Walnut Canyon National Monument
Completed: August 25, 2017
I actually completed this program in 2013 with my grandson, but misplaced the booklet and badge. I cherish the time I spent working on this with him, but wanted to have a replacement booklet and badge for this blog, so I worked on it while on my way to and from the Grand Canyon National Park this summer.
This park has ruins from 1300 CE when the Sinagua people inhabited the area. What makes these ruins unique is the ‘island’ of rock which the ruins are scattered along and many are accessible or at least easily seen from a one-mile trail which encircles the island. As this park sits at 7,000 feet and you have to walk down 185 vertical feet on stone stairs you need to carry water and be in good health. Not all of the ruins can be seen along the trail. The picture above shows some below the trail, these could be seen from a trail along the rim from the visitor center.
Three age groupings and their icon: Ages 7 and under – Horned Lizard, Ages 8 to 11 – Squirrel and Ages 12 and up – Raven. Each group is to complete the activities matching the icon showing on each page, with each group having three activities to complete.
Activities are; Trekking In and Out of the Canyon, Plant Hunter, Canyon Puzzler, A-MAZE-ing Trails, SENSE-ational Walnut Canyon, To Protect and Preserve, Park Rangers at Work, Where in the Canyon, Identify a Tree, Respect to Protect and Notes from the Edge. The last two activities are for all ages. The Raven activities are; Canyon Puzzler, To Protect and Preserve and Identify a Tree.
I always enjoy completing a crossword puzzle based on the park, much more than a word search. I always learn something from the clues. To Protect and Preserve was interesting, using a word bank, blanks are filled in to reconstruct the proclamation that established Walnut Canyon National Monument by President Woodrow Wilson in 1915. Wow, this site was established a year before the National Park Service was created from the Department of the Interior.
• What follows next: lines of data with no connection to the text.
At the MACE-MPA-0 (machine-learned potential) level, Ca3VCAs2 [P-6m2] shows a mean atomic volume of 22 Å³/atom.
According to DFT (PBE), RuPdNi2Ge4 [Pm] has a N(E) within ~0.2 eV of EF of 0.321 states/eV per atom.
At the r2SCAN meta-GGA level, Pb2Ge2C [Cm] shows a ΔHf of 0.6 eV/atom.
According to DFT (PBE), CdZnSeTe [P3m1] ((10-10)-plane biaxial strain: -1.5%) has a mean atomic volume of 29 Å³/atom.
According to HSE06@PBE, In3GaP4 [Amm2] ((001)-plane biaxial strain: +1.5%) has a computed lowest direct bandgap of 1.202 eV. Experimentally, In0.75Ga0.25P (P63mc) has a band gap of 1.6 eV (nanostructure, 10 K, photoluminescence assigned to band-to-band emission).
At the DFT (PBEsol) level, Mn [Fm-3m] shows a mean atomic volume of 10 Å³/atom. When Mn (I-43m) is measured, the volume is 12.21 Å³/atom (298 K, diffraction).
At the DFT (PBE) level, NaCl-type LaSb (+2% biaxial strain in (001), no Poisson relaxation) (remark: doubtful) shows a N(E) within ~0.2 eV of EF of 0.122 states/eV per atom.
At the GFN1-xTB (tight binding) level, In6AlP5As2 [R3m] ((0001)-plane biaxial strain: +1.5%) shows a mean atomic volume of 26 Å³/atom.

Identify a Tree is a great resource, besides helping me identify a Ponderosa Pine while visiting, it will help to identify other trees in the future. It uses a method of yes and no questions which create a key leading to six different trees found in this area, and throughout Arizona and the Southwest.
Ruin on rim
On the day I picked up the booklet a ceremony had just finished dedicating a plaque honoring Stephen Tyng Mather, considered the founder of the National Park Service. Not every site has a plaque, many were placed in the 1930s, again in the 1960s. The NPS Centennial in 2016 renewed interest in placing these plaques at more parks. Through private donations this plaque was installed on August 25, 2017. We missed the dedication, but enjoyed some cake. A few days later I returned with my booklet completed and received their beautiful wooden badge. This wooden badge is sturdier than other wooden badges I have received, probably not walnut, though.